◆ Exercise directions
Only one stretch of the data below should be repeated: the lines from the line containing "energy [eV] |" through the line containing "DFT-PBE | - | 0.46 |", inclusive, exactly as they are.

◆ The records

* * * *

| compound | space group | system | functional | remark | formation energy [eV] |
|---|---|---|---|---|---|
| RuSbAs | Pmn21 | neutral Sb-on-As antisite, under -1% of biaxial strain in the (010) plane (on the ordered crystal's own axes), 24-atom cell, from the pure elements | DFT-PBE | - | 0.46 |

* * * *

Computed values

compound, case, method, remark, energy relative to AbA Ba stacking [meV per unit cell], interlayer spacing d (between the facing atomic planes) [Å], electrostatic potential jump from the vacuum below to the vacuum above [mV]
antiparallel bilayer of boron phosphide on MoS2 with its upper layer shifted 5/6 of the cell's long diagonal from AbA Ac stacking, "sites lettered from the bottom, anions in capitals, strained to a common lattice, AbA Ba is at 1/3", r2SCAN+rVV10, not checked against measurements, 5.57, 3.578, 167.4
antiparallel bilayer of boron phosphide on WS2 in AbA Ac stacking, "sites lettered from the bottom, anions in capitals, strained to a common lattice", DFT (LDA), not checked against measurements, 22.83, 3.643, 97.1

* * * *

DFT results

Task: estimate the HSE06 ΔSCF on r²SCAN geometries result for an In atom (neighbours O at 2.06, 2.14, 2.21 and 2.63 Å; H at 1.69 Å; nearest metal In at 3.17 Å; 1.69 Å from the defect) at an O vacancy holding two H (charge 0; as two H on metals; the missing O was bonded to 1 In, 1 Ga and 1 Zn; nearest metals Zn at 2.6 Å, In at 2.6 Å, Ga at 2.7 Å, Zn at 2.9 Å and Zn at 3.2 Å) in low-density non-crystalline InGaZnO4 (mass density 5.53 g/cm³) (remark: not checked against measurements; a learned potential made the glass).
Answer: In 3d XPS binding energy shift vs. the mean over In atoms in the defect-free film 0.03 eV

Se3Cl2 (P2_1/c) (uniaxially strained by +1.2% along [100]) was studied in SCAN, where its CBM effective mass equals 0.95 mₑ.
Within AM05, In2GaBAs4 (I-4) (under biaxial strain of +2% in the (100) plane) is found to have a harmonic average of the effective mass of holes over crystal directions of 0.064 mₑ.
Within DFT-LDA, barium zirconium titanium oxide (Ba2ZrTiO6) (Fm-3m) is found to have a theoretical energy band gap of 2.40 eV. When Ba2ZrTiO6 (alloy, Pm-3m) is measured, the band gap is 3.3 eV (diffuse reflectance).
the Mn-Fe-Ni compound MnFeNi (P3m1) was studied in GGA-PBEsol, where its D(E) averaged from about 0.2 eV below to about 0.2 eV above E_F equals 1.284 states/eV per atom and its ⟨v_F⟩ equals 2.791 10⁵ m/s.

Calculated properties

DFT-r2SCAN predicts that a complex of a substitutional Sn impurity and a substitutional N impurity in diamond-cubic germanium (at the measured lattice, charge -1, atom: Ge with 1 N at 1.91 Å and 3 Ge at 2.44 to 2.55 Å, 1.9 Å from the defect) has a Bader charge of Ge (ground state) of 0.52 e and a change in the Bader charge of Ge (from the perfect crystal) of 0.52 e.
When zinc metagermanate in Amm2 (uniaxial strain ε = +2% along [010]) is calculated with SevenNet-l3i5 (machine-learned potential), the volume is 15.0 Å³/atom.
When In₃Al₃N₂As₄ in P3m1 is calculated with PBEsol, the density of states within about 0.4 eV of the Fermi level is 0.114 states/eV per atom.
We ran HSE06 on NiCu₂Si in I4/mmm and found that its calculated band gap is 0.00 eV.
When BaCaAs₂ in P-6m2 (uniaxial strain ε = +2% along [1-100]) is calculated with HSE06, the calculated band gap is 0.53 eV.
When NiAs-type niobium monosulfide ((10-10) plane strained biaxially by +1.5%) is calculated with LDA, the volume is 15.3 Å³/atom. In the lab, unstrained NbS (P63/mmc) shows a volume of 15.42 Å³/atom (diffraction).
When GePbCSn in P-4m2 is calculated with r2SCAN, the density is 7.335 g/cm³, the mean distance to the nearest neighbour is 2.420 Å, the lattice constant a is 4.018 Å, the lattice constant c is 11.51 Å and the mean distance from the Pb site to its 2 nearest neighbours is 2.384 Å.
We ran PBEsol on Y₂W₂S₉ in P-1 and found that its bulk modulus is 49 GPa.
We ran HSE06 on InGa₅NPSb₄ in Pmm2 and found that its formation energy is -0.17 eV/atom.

* * * *

◆ Task result
| compound | space group | system | functional | remark | formation energy [eV] |
|---|---|---|---|---|---|
| RuSbAs | Pmn21 | neutral Sb-on-As antisite, under -1% of biaxial strain in the (010) plane (on the ordered crystal's own axes), 24-atom cell, from the pure elements | DFT-PBE | - | 0.46 |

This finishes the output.